The continent of Australia is referred to as both "Australia" and "New Holland". The latter is more correct for the time - the name Australia would not be adopted until the 1800s, although it may have sometimes been referred to as "Terra Australis".
Among the midshipmen on the historical Bounty voyage were a Thomas Hayward and a Peter Heywood. These two are understandably combined in the film into a single character. It was, for example, Mr. Hayward who fell asleep on watch the night three men deserted ship, but Mr. Haywood who stayed behind when the Bounty returned to Tahiti. While this composite character is named "Thomas Heywood" in the credits, Fletcher Christian calls him "Peter" near the end of the film.

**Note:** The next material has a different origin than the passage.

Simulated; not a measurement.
{"formula": "Al2SiO5", "space_group": "Pnnm", "property": "point defect", "of": {"defect": "Si vacancy"}, "method": {"name": "r²SCAN supercell at one k-point, searched from several starting structures in PBEsol, corrected for its size, and set against HSE06's band edges", "program": "VASP 6.6.1, with our DFT code for the band edges and the permittivity, and pydefect 0.10.1 for the correction", "known_error": "This sort of defect wasn't checked systematically, but donors' levels deeper than 0.1 eV were 0.4 eV from measured ones on average, and anion vacancies' 0.6 eV; formation energies were 0.5 eV off for Schottky and Frenkel pairs, nearly all in halides, and a like calculation of neutral oxygen vacancies was 0.8 eV off."}, "notes": ["Charges from +2 to −4 were calculated, in a supercell of 64 atoms whose images lie 9.6 Å apart. There, at one mean-value k-point, away from Γ, VASP relaxed 58 defect structures with PBEsol, and then, with r²SCAN, the best at each charge that the defect held. A relaxation stops, often at its first step in the second functional, once it is predicted to gain under 4 meV more in the first or 8 meV in the second, and that gain is counted. One that runs out of steps may have up to 50 meV left. The size correction (after Kumagai and Oba) uses a static permittivity of 5.4 to 8.6 by axis.", "The remaining notes are on the crystal's structure and ground state.", "The gap in r²SCAN is typically 20 to 30% too narrow, by our tests."], "caution": "Some of these results are doubtful; see the notes after them.", "structure": {"cell": {"a": 7.791, "b": 7.897, "c": 5.558}, "sites": [["Al", "4e", 0, 0, 0.2418], ["Al", "4g", 0.1297, 0.3612, 0], ["Si", "4g", 0.2462, 0.7484, 0], ["O", "4g", 0.0773, 0.1371, 0], ["O", "4g", 0.1029, 0.5999, 0], ["O", "4g", 0.4247, 0.6376, 0], ["O", "8h", 0.2298, 0.8666, 0.2396]], "relaxed_in": "r²SCAN", "starting_structure": "a measured one from the Crystallography Open Database"}, "values": {"host_band_gap_eV": 6.83, "stable_charges": [2, 1, 0, -1, -2, -3, -4], "further_charges_may_be_stable": true, "transition_levels": [{"charges": "+2/+1", "above_valence_band_eV": 1.11, "below_conduction_band_eV": 5.71}, {"charges": "+1/0", "above_valence_band_eV": 2.1, "below_conduction_band_eV": 4.73}, {"charges": "0/-1", "above_valence_band_eV": 2.99, "below_conduction_band_eV": 3.84}, {"charges": "-1/-2", "above_valence_band_eV": 3.5, "below_conduction_band_eV": 3.33}, {"charges": "-2/-3", "above_valence_band_eV": 4.02, "below_conduction_band_eV": 2.81}, {"charges": "-3/-4", "above_valence_band_eV": 4.97, "below_conduction_band_eV": 1.85}], "formation_energy_with_fermi_level_at_valence_band_top_eV": {"+2": 3.79, "+1": 4.91, "0": 7.01, "-1": 10.0, "-2": 13.5, "-3": 17.52, "-4": 22.49}, "formation_energy_with_fermi_level_in_mid_gap_eV": 6.58, "growth_for_these_energies": {"favours_the_defect": "most", "chemical_potentials_from_elements_at_0_K_eV": {"Si": -6.9}, "in_equilibrium_with": ["O₂ gas at 1000 K and 1 bar", "solid Al₂O₃ from the Materials Project"]}, "opposite_growth": {"chemical_potentials_from_elements_at_0_K_eV": {"Si": 0.0}, "in_equilibrium_with": ["elemental Si"], "adds_to_formation_energy_eV": 6.9}, "unpaired_electrons": {"+2": 0, "+1": 1, "0": null, "-1": 1, "-2": 0, "-3": 1, "-4": 0}, "capture_of_a_carrier": {"charge_before": -2, "captures": "hole", "zero_phonon_line_eV": 3.5, "relaxation_energy_eV": 0.95, "mean_phonon_energy_meV": 80, "huang_rhys_factor": 11.8, "classical_barrier_to_nonradiative_capture_eV": 1.73, "emission_peak_if_radiative_eV": 2.56, "emission_width_at_300_K_eV": 0.68}}, "ground_state": {"method": "r²SCAN", "program": "our DFT code", "energy_above_hull_meV_per_atom": 0, "magnetic_order": "none"}, "notes_on_the_results": {"notes": ["Aligned by the mean electrostatic potential, HSE06's valence-band top lies 0.91 eV below r²SCAN's, and its conduction-band bottom 0.24 eV above r²SCAN's, whose gap is 5.68 eV with the supercell's settings. Unless it is said below, a deep level stays put while those edges move, so its depth changes by that edge's shift.", "At a charge of −4, its 4 nearest O (at first 1.63 Å away) move by 0.1 to 0.3 Å outwards. At a charge of −3, with one unpaired electron and 55% of the atoms' spin on one O, its 4 nearest O (at first 1.63 Å away) move about 0.15 Å outwards. At a charge of −2, its 4 nearest O (at first 1.63 Å away) move by up to 0.2 Å outwards and 0.2 Å inwards, and two O have formed a bond of 1.50 Å. At a charge of −1, with one unpaired electron and 87% of the atoms' spin on three O, its 4 nearest O (at first 1.63 Å away) move by up to 0.2 Å outwards and 0.4 Å inwards, and two O have formed a bond of 1.46 Å. At a charge of 0, with two unpaired electrons and 89% of the atoms' spin on three O, one O atom nearby moves 1.3 Å, into the empty site, and then has 1 O at 1.40 Å.", "At a charge of −2 the defect can capture a hole from the valence-band top, which frees 3.50 eV. The atoms then move, by 1.8 amu^½ Å in mass-weighted distance, and give 0.95 eV to phonons, so the emission peaks at 2.56 eV. Of that relaxation, 0.48 eV is the correction for the cell's size, mostly for the ions' polarisation beyond it. The motion and its forces are only those within the cell. By the forces that set off that motion, the phonons' mean energy is 80 meV, and so the Huang–Rhys factor is 12. That makes the band 0.65 eV wide at half its height in the cold, and 0.68 eV at 300 K. The two states' parabolas cross 1.7 eV up, which is the classical barrier to capture without light. Any error in HSE06's gap passes into these energies. Stiff modes rule the phonons' mean energy, so the Huang–Rhys factor is a lower bound. The hole is taken from its band's edge, though by this method it first traps itself in this crystal, by 1.17 eV, which would lower the zero-phonon line by as much. In our tests in GaN, this method's emission peaks were 0.15 to 0.9 eV too low.", "At a charge of −2 or above, the vacancy's holes can bond the anions around it in many ways. So further starting structures brought those anions together, or moved one towards the empty site. The most promising new structures, if any, were also relaxed in r²SCAN, and count where it finds them clearly lower. A still lower one isn't ruled out. The spin isn't settled, since with no unpaired electrons the charge of 0 lies only about 0.11 eV higher than with two.", "With the Fermi level at the conduction-band bottom, Al on Si's site and a distant vacancy of Al together cost 4.9 eV less, so there this vacancy may turn into such a pair.", "O₂ is taken as no richer than at 1000 K and 1 bar, and all else is at 0 K. With the Fermi level less than 1.20 eV below the conduction-band bottom its energy is below zero, so it would form until it had pushed the Fermi level back.", "The size correction reaches 6.3 eV, so the energy at a charge of −2, −3 and −4 is less sure. By this method, the last hole at a charge of +2 is bound hardly more deeply, if at all, than one that traps itself in the perfect crystal, which gains 1.17 eV with its self-interaction avoided. So it may belong or pass to the host, and that charge may not be stable. Its structure at a charge of +2 and +1 isn't described here, and may differ by bonds that are broken or made. Each charge's spin was chosen at a k-point that splits degenerate levels, and in PBEsol unless another came close there, so a higher one may be the true one. Only the nearest neighbours are listed, so longer bonds may be left out. HSE06 often makes so wide a gap too narrow, by a few tenths of an eV or, in the widest, by over 2 eV, so levels may lie further from one edge or both than is given, and one just inside the true gap may be missed. The edges' error also passes into the formation energies of charged states, and of those with a shallow or localised carrier.", "Another form of this crystal is 2 meV per atom lower, so this one may be unstable to a distortion that this supercell can't hold."]}, "run_times": {"this_property": ["Our DFT code, r²SCAN single point (32 atoms, 24 k-points): 11 s on 4 vCPUs (AMD EPYC).", "Our DFT code, HSE06 single point (32 atoms, 16 k-points): 43 s on 16 vCPUs (AMD EPYC).", "Our DFT code, r²SCAN single point with band energies (32 atoms, 54 k-points, bands at 4 k-points): 16 s on 4 vCPUs (AMD EPYC).", "Our DFT code, r²SCAN DFPT Γ-point phonons, permittivity and Born charges with their ground state (32 atoms, 24 k-points, further k-points of its own for the field's response): 50 s on 16 vCPUs (AMD EPYC).", "pydefect, finite-size charge corrections, 52 runs: 2 to 4 s each on 4 vCPUs, summing to 2.3 min.", "Its runs, timed or not, include those on the perfect crystal, and any on an element, but not those behind its hull of competing phases."]}}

When the three deserters are being flogged, many of the Tahitians are shown harming themselves in protest, including Christian's consort Mauatua. However in the next shot she shows no visible scars from this.
When Bligh and his launch arrive in Coupang, the launch survivors are depicted as starving and near death, seemingly to imply that they had been constantly at sea since the Mutiny on the Bounty. Historically, Bligh's launch had reached the eastern coast of Australia two weeks earlier and had repaired their boat, stocked up on food and water, and had only then set to sea again to reach the Dutch East Indies. Thus, when they reached Coupang two weeks later, the launch and her crew were in fairly good shape.
At the beginning of a meal, the officers toast the King, but do so while sitting. British serving officers always stood while toasting the monarch, even though only in the captain's cabin of a large ship would there be enough headroom to stand upright. When William IV, a naval officer since he was about 13, became King in 1830, he allowed serving officers to toast him while sitting, but this was more than 30 years too late for the officers of the Bounty.
When the Bounty left Tahiti before the mutiny it actually sailed west. Cape Horn was never an option on the return journey as the breadfruit would not have survived the cold weather. So this was certainly not a factor in the mutiny.
Lieutenant Bligh states the mission of the Bounty was to bring Grapefruit from Tahiti in 1789. Grapefruit was first documented in 1750 by a Welshman, Rev. Griffith Hughes, who described specimens from Barbados in The Natural History of Barbados. By 1696, the fruit was being cultivated in Barbados and Jamaica. There would be no need for the Bounty to transport Grapefruit from Tahiti. "Variants" of Grapefruit were not introduced to Tahiti until the 20th century.
When Bligh and his men arrive in the Dutch East Indies after the mutiny he steps ashore and introduces himself as 'Lieutenant Bligh', pronouncing 'Lieutenant' in US English (Loo-tenant) instead of UK English which he should and would have done (Lef-tenant).